Locate, in the data below, the line that contains "PET-OMAD-S (machine-learned potential) predicts" and the line that contains "GFN1-xTB (tight binding) predicts"; reproduce exactly those two lines and every line between them, nothing more.

* **Stored data**:
▶

r2SCAN+D3(BJ) predicts that Y2Ga2AlN5 in R3m has a cell volume per atom of 13.6 A^3/atom. PBEsol predicts that CuAg8 in I4/mmm has a cell volume per atom of 16.1 A^3/atom. Experiment gives unstrained Ag (P63/mmc) a volume of 18.04 Å³/atom (diffraction). TM predicts that 4H-Ag in P63/mmc (-1.2% uniaxial strain along [11-20]) has a cell volume per atom of 16.7 A^3/atom. r2SCAN predicts that Y2IrSi in Amm2 has a cell volume per atom of 22.0 A^3/atom. As measured, AlN (P63mc) has a volume of 10.43 Å³/atom (diffraction). PET-OMAD-S (machine-learned potential) gives AlN a cell volume per atom of 10.5 A^3/atom. MACE-MPA-0 (machine-learned potential) gives Mo4W3Al in Pmmm a cell volume per atom of 15.7 A^3/atom. Experiment gives unstrained Ru2Ge3 (P-4c2) a volume of 14.76 Å³/atom (diffraction). r2SCAN gives Ru2Ge3 in P-4c2 (-1.5% equibiaxial strain in (001)) a cell volume per atom of 15.0 A^3/atom. SevenNet-0+D3(BJ) (machine-learned potential) gives GaAl2BP4 in P3m1 (+1% equibiaxial strain in (0001)) a cell volume per atom of 18.0 A^3/atom. HSE03 predicts that V5Zn in Cmmm has a cell volume per atom of 13.3 A^3/atom. When GaNbO4 (C2) is measured, the volume is 12.59 Å³/atom (diffraction). PBEsol gives GaNbO4 in C2/m a cell volume per atom of 12.4 A^3/atom. In the lab, B (R-3m) shows a volume of 7.32 Å³/atom (diffraction). LDA predicts that α-B in R-3m has a cell volume per atom of 7.0 A^3/atom. PBEsol predicts that Cd3Sn2SeTe4 in I4mm has a cell volume per atom of 27.7 A^3/atom. PBEsol gives Ca5TeSe4 in Immm (at 1 GPa) a cell volume per atom of 25.9 A^3/atom. PBEsol predicts that ordered Mg0.5Zn0.5Sc2O4 in R3m has a cell volume per atom of 11.7 A^3/atom. HSEsol+SOC gives ScSbGa2O6 in Pcc2 a cell volume per atom of 12.3 A^3/atom. PET-OMAD-S+D3(BJ) (machine-learned potential) predicts that BeTe in F-43m (+0.5% equibiaxial strain in (111)) has a cell volume per atom of 21.5 A^3/atom.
Within HSE06, GaAu₂Ti (#194) is found to have a computed Eg of 0.00 eV.
Within r²SCAN+rVV10, ordered Ga₀.₄Al₀.₆P (#44) is found to have a computed Eg of 1.82 eV.
When NiMn (L1_0, P4/mmm) is measured, the band gap is 0 eV (a metal, no gap). L10 NiMn (#123) was studied in HISS, where its computed Eg equals 0.00 eV.
In the lab, unstrained CdAg2GeS4 (Pna21) shows a band gap of 2.32 eV (UV/vis/NIR diffuse reflectance). CdAg₂GeS₄ (#121) (+2% uniaxial strain along [100]) was studied in HSE06, where its computed Eg equals 1.61 eV.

Simulation summary

According to LDA, monoclinic ScGaAl2N4 in Cm, no. 8 has an electron effective mass m* of 0.30 m0.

DFT results

| crystal | space group | system | method | remark | result |
|---|---|---|---|---|---|
| Rb3Sb2Br9 | P21/c | Sb vacancy, site 4e at 0.32 0.51 0.15 | HSE06 | further charges may be stable | (-1/-3) CTL above the VBM 1.26 eV; (-1/-3) CTL below the CBM 1.50 eV |
| ScZrIn2 | P4/mmm | (100) surface, ending in half a plane of In over ScZr | r²SCAN | - | work function φ 4.15 eV |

Simulation summary

Sn3Hf3C4Ge2 (space group Pmm2)
functional: BEEF-vdW
volume: 20.1 Å³/atom

W₃Se₃S₂Te (space group Cm, #8)
functional: r²SCAN+D3(BJ)
volume: 20.5 Å³/atom

ordered HgS₀.₆Se₀.₄ (space group Cm, #8), ε_[010] = +1.6%, uniaxial
functional: Stillinger-Weber (force field)
volume: 26.4 Å³/atom

Zr2C (space group P-3m1)
functional: rMS-RPBEl
volume: 17.5 Å³/atom

K6AsBi (space group P-6m2), +0.5% biaxial strain in the (10-10) plane
functional: r2SCAN meta-GGA
volume: 41.5 Å³/atom

PbAl₂S₄ (space group I422, #97)
functional: vdW-DF2
volume: 25.4 Å³/atom

PdPbI6 (space group R-3m), +1.5% biaxial strain in the (0001) plane
functional: PET-MAD-S 1.6 (machine-learned potential)
volume: 41.7 Å³/atom

MnTaSe₃ (space group P2₁/m, #11), pressurized to 2 GPa
functional: r²SCAN+rVV10
remark: doubtful: this method may have relaxed the cell to another structure than the given one
volume: 20.1 Å³/atom

U4ReOsAl6 (space group P-3m1), +4.5% uniaxial strain along [0001]
functional: r2SCAN meta-GGA
remark: doubtful
volume: 19.2 Å³/atom

C₁₄H₈AuSb₆O₂ (space group P-1, #2), pressurized to 3 GPa
functional: r²SCAN+D3(BJ)
volume: 12.9 Å³/atom

rock-salt SnTe (space group Fm-3m), +1% uniaxial strain along [111]
functional: PET-OMat-S (machine-learned potential)
volume: 32.9 Å³/atom
experiment: unstrained SnTe (Fm-3m): volume = 31.45 Å³/atom (diffraction)

Nb₄W (space group I4/m, #87)
functional: DFT (PBEsol)
volume: 17.1 Å³/atom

Computed values

PET-OMAD-S (machine-learned potential) predicts that the gallium aluminum nitride GaAl2N3 (P3m1, trigonal) ((0001) in-plane biaxial strain of +0.5%) has an E_strained − E_unstrained of 0.724 meV/atom and an average in-plane stress (tensile positive) of 2.118 GPa.
GFN1-xTB (tight binding) predicts that Ti2CN (Pmmn, orthorhombic) (uniaxially strained by +0.8% along [100]) has an E_strained − E_unstrained of 0.643 meV/atom and a σ (uniaxial, tension positive) of 2.518 GPa.
GFN1-xTB (tight binding) gives GeBi4Te7 (P-3m1, trigonal) ((0001) in-plane biaxial strain of -0.5%) an E_strained − E_unstrained of 0.182 meV/atom and an average in-plane stress (tensile positive) of -0.218 GPa.
rigid-ion Morse (force field) gives Si3GeO8 (R-3) (+3% biaxial strain in the (0001) plane, other dimensions held) an E_strained − E_unstrained of 28.16 meV/atom and an average in-plane stress (tensile positive) of 16.75 GPa.
MACE-MPA-0 (machine-learned potential) gives Sr2HfTiO6 (I4/m) (-1.5% biaxial strain in the (001) plane) an E_strained − E_unstrained of 5.482 meV/atom and an average in-plane stress (tensile positive) of -4.548 GPa.
PET-OMat-S (machine-learned potential) predicts that the lithium magnesium manganese oxide Li2MgMn3O8 (R-3m, rhombohedral) (uniaxially strained by -1.2% along [0001]) has an E_strained − E_unstrained of 0.768 meV/atom and a σ (uniaxial, tension positive) of -1.990 GPa.
MACE-MPA-0 (machine-learned potential) gives TiNbCo4 (F-43m) (+1.2% biaxial strain in the (111) plane) an E_strained − E_unstrained of 3.287 meV/atom and an average in-plane stress (tensile positive) of 3.409 GPa.
LDA gives Ca2H3PO6 (P-62m, hexagonal) (uniaxially strained by +2.4% along [0001]) an E_strained − E_unstrained of 1.913 meV/atom and a σ (uniaxial, tension positive) of 2.605 GPa.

{"formula": "SiS2", "sg": "Pna21", "xc": "r²SCAN", "enthalpy of formation [eV atom⁻¹]": -0.71, "measured": "SiS2 (Ibam): formation enthalpy = -250 kJ/mol (298 K, thermochemical tables)"}
{"formula": "Ca2Ni2O5", "sg": "Pbam", "xc": "r2SCAN+U", "enthalpy of formation [eV atom⁻¹]": -1.95}
{"formula": "BaCuTe2", "sg": "No. 119", "xc": "r2SCAN+rVV10", "enthalpy of formation [eV atom⁻¹]": -1.01}
{"formula": "Tl2CdUBr8", "sg": "No. 10", "xc": "r2SCAN+U", "enthalpy of formation [eV atom⁻¹]": -1.23}
{"formula": "Mn3Fe5O12", "sg": "No. 1", "xc": "r2SCAN+U", "enthalpy of formation [eV atom⁻¹]": -1.79}
{"formula": "MgRuSn", "sg": "No. 129", "xc": "r²SCAN", "enthalpy of formation [eV atom⁻¹]": -0.21}
{"formula": "Tl2InAlTe4", "sg": "No. 5", "xc": "r2SCAN+rVV10", "enthalpy of formation [eV atom⁻¹]": -0.43}
{"formula": "Mg5CrRh6", "sg": "Immm", "xc": "r²SCAN", "enthalpy of formation [eV atom⁻¹]": -0.43}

◀

* **EXPECTED ANSWER**:
PET-OMAD-S (machine-learned potential) predicts that the gallium aluminum nitride GaAl2N3 (P3m1, trigonal) ((0001) in-plane biaxial strain of +0.5%) has an E_strained − E_unstrained of 0.724 meV/atom and an average in-plane stress (tensile positive) of 2.118 GPa.
GFN1-xTB (tight binding) predicts that Ti2CN (Pmmn, orthorhombic) (uniaxially strained by +0.8% along [100]) has an E_strained − E_unstrained of 0.643 meV/atom and a σ (uniaxial, tension positive) of 2.518 GPa.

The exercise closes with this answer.